Obama Makes Nominations for Key National Security Posts

The President seemed emboldened against the inevitable criticism of his choices for Defense Secretary and CIA Director.

Fresh from his victory over Congressional Republicans in the fiscal cliff showdown, President Obama is apparently itching for another fight on Capitol Hill.
In formally announcing the nominations of Chuck Hagel and John Brennan for Defense Secretary and CIA Director, respectively, Obama is reenergizing long-running debates over Iran’s nuclear program, torture, and targeted killing of terrorism suspects, all divisive issues that inspire a spectrum of emotions from discomfort to outrage in members of both parties, as well as among some of the most loyal members of the President’s base. The nomination hearings will give critics of Obama’s foreign policy a showcase opportunity to bash him as an international apologist. They could serve as a quasi-trial over the legality of drone strikes or the usefulness of “enhanced interrogation techniques.” And they will without doubt underscore all the ways that Obama, to the profound disappointment of liberals, progressives, and civil libertarians, has not only held fast to Bush-era security policies, but has expanded them, including the use of lethal, extrajudicial force against American citizens. 
And apparently, none of this bothers the President. 
In remarks at the White House today, attended by the current Defense Secretary, Leon Panetta, and the acting CIA Director, Mike Morell, Obama confidently put forward both his nominees by casting them as right men for the job the right time. Gone was the hesitation with which he approached nominating Brennan for CIA Director back in 2008, when the career intelligence officer’s connection to and support of harsh interrogations scuttled his chances. And not once did the President nod to the persistent digs against Hagel: that he’s soft on Iran, an insufficiently staunch defender of Israel, and insensitive to gays and lesbians in public service. 
Obama praised Hagel as a citizen-solider. He extolled his service in the Vietnam War, said that he’d be the only Pentagon chief ever wounded in combat, and asserted that military service members will see him as “one of their own.” In announcing Brennan, Obama praised his 25-years of spy service, which included a tour as the CIA station chief in Riyadh, and spoke admiringly of Brennan’s travels in the Arabian Peninsula, when, the President noted, he once once bunked down with tribesmen in the desert. (If confirmed, Brennan will be the first CIA Director who speaks Arabic.) Morell, the acting director, who was also rumored to be on the President’s short list of candidates, cast Brennan’s nomination as a triumphant return to Langley. “This is a homecoming for John.” 
Not that we should have expected a tepid launch party or anything less than fulsome endorsements.
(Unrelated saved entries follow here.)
First-principles data

* AlGaN2 (P3m1), P3m1-type order, 50% pairs of dissimilar atoms: PBE E_rel (reference: P3m1 ordering, 33% unlike pairs) 0.768 meV per atom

DFT results

## Pd4Ag3Cd (space group I4/mmm)
DFT (PBEsol) results
bulk modulus B_0: 152 GPa

## Ba7PbBe4Ti7O26 (space group Cm)
DFT (r2SCAN) results
bulk modulus B_0: 119 GPa

## Cd4Se3S(010) surface (space group Pmn21)
DFT (r2SCAN) results
specific surface energy: 0.34 J/m²

## AuGa5Te8 (space group P-42m), temperature: 300
Boltzmann equation in PET-MAD, on a structure that the potential relaxed and DFT didn't results
relative coherence contribution to the lattice thermal conductivity at room temperature (BTE, machine-learned potential): 20.66 %
MLIP-BTE ratio of four-phonon to total scattering for heat-conducting modes at room temperature: 13.9 %
Λ_50 at room temperature (phonon BTE, MLIP): 6.6 nm
lattice thermal conductivity along the a axis at room temperature from the Boltzmann transport equation with a machine learning interatomic potential: 0.78 W m⁻¹ K⁻¹
MLIP-based phonon thermal conductivity in the b direction at room temperature from Boltzmann transport theory: 0.78 W m⁻¹ K⁻¹
κ_ph ∥ c (300 K, BTE, ML potential): 0.20 W m⁻¹ K⁻¹

## Be5Se4S (space group P-4m2), temperature: 300
Boltzmann equation in PET-MAD, on a structure that the potential relaxed and DFT didn't results
Tr(κ_L)/3 at room temperature (BTE, ML interatomic potential): 57.69 W m⁻¹ K⁻¹
MLIP-BTE lattice thermal conductivity κ_L in the best-conducting direction at room temperature: 68.12 W m⁻¹ K⁻¹
Boltzmann-transport lattice thermal conductivity κ_l along the poorest-conducting direction at room temperature from a machine-learned force field: 36.84 W m⁻¹ K⁻¹
lattice thermal conductivity anisotropy ratio κ_max/κ_min at room temperature (BTE, machine-learned potential): 1.85
isotropic average of κ_l at room temperature in the absence of isotopic disorder (MLFF-based Boltzmann transport calculation): 99.72 W m⁻¹ K⁻¹
phonon ⟨Γ/ω⟩ at room temperature (MLIP, BTE): 0.21 %

## YScO2S (space group P3m1)
DFT (r2SCAN) results
E_form: -3.39 eV atom⁻¹

## Co2AlGe2 (space group P3m1)
r2SCAN+rVV10, harmonic results
lowest Γ-point optical phonon frequency (r2SCAN, negative if imaginary): 162 cm⁻¹
r2SCAN maximum zone-center phonon frequency without the nonanalytic correction: 377 cm⁻¹
lowest cell-doubling phonon frequency (r2SCAN, negative if imaginary): 96 cm⁻¹
r²SCAN minimum phonon frequency (negative if imaginary, otherwise set to 0): 0 cm⁻¹
r²SCAN maximum phonon frequency ω_max: 383 cm⁻¹
r2SCAN phonon frequency averaged over all modes: 219 cm⁻¹

## CrMoO3 (space group R3c), temperature: 300
r2SCAN+U results
remark: without scattering by spins
largest eigenvalue of κ_lat (r2SCAN+U, phonon BTE, T = 300 K): 35.48 W m⁻¹ K⁻¹
average κ_L at room temperature without isotope scattering (r2SCAN+U, phonon BTE): 34.07 W m⁻¹ K⁻¹
κ_ph,a (300 K, r2SCAN+U BTE): 31.32 W m⁻¹ K⁻¹
b-axis κ_L at room temperature from the phonon BTE with r2SCAN+U: 31.32 W m⁻¹ K⁻¹
κ_ph ∥ c (300 K, BTE, r2SCAN with Hubbard U): 35.48 W m⁻¹ K⁻¹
First-principles data

1. 3C-carborundum, iridium substituting for silicon (IrSi): HSE06 minimum Ir–C interatomic distance in charge state +1 1.97 angstrom, Ir displacement from the ideal lattice site, charge state +1 0.01 angstrom, minimum Ir–C interatomic distance in charge state 0 1.99 angstrom, Ir displacement from the ideal lattice site, charge state 0 0.01 angstrom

Simulation summary

1L platinum ditelluride contacted by rhodium (111)
functional: r2SCAN+rVV10 with HSE06 band edges
remark: the sheet didn't stay whole; this method failed a lab check: a barrier's change between two contacts, against spectra
electron barrier: 1.06 eV
hole barrier: -0.411 eV

lanthanum disilicate (011)/rhombohedral lanthanum aluminate (10-14) interface
functional: r2SCAN+rVV10 with HSE06 band edges
valence offset (film less substrate): 0.496 eV
conduction offset (film less substrate): 2.20 eV

Fm-3m PbS(110) on C2/m BaBiO3(010), fit 3
functional: r2SCAN+rVV10
work of separation: 0.930 J/m²
shortest distance across: 1.65 Å
interface dipole: -0.0548 eV

titanium nitride (100)/KHoS2 (10-14) junction
functional: r2SCAN+rVV10
remark: this method failed a lab check: work of separation
work of separation: 0.715 J/m²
Calculated properties

Within PET-OMat-S (machine-learned potential), NiPtO₄ (nickel platinum oxide) (space group P2/m) (remark: doubtful: it includes the strain energy of another functional's geometry) is found to have a mixing enthalpy with respect to P-3m1 NiO₂ and P-3m1 PtO₂ of 2.726 meV/atom.
NiPt₃O₈ (nickel platinum oxide) (space group P-3m1) was studied in PET-OMat-S (machine-learned potential) (remark: doubtful: it includes the strain energy of another functional's geometry), where its mixing enthalpy with respect to P-3m1 NiO₂ and P-3m1 PtO₂ equals 3.698 meV/atom.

According to a collision-limit estimate on CCSD(T)//PBE0-D3(BJ), the gas-phase reaction TaCl3(OiPr)2 → TaCl3(OiPr) + OiPr (remark: not checked against measurements) has an upper bound on log10(k∞/s⁻¹) at 200 °C of -26.9, an upper bound on log10(k∞/s⁻¹) at 300 °C of -18.6 and an upper bound on log10(k∞/s⁻¹) at 400 °C of -12.8.
At the a collision-limit estimate on PBE0-D3(BJ) level, the gas-phase reaction Al(OEt)3 → Al(OEt)2 + OEt (remark: not checked against measurements) shows an upper bound on log10(k∞/s⁻¹) at 200 °C of -28.5, an upper bound on log10(k∞/s⁻¹) at 300 °C of -19.8 and an upper bound on log10(k∞/s⁻¹) at 400 °C of -13.7.
According to a collision-limit estimate on ωB97M(2)//PBE0-D3(BJ), the gas-phase reaction Be(NMe2)2 → Be(NMe2) + NMe2 (remark: not checked against measurements) has an upper bound on log10(k∞/s⁻¹) at 200 °C of -26.9, an upper bound on log10(k∞/s⁻¹) at 300 °C of -18.8 and an upper bound on log10(k∞/s⁻¹) at 400 °C of -13.0.
According to a collision-limit estimate on CCSD(T)//PBE0-D3(BJ), the gas-phase reaction Co(MeCp)(C2H4)2 → Co(C2H4)2 + MeCp (remark: not checked against measurements; a large T1 diagnostic; the program warned about an electronic state) has an upper bound on log10(k∞/s⁻¹) at 200 °C of -16.7, an upper bound on log10(k∞/s⁻¹) at 300 °C of -10.1 and an upper bound on log10(k∞/s⁻¹) at 400 °C of -5.5.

But Obama’s enthusiasm—particularly for Brennan—is a good barometer of his political mood. It’s nearly certain that Hagel will face a tougher reception when he appears before the Senate Armed Services Committee. (Diane Feinstein, chairman of the Senate Intelligence Committee, which will receive Breannan’s nomination, issued a statement that he was “clearly” qualified for the job.) But the odds appear in both men’s favor. The anti-Hagel camp already appears to be retreating. And the idea that the Senate, which a little more than a week ago overwhelmingly passed a reauthorization of broad intelligence surveillance that Brennan has unflinchingly supported, would reject his nomination now is not realistic. 
It’s no wonder that Obama was smiling today.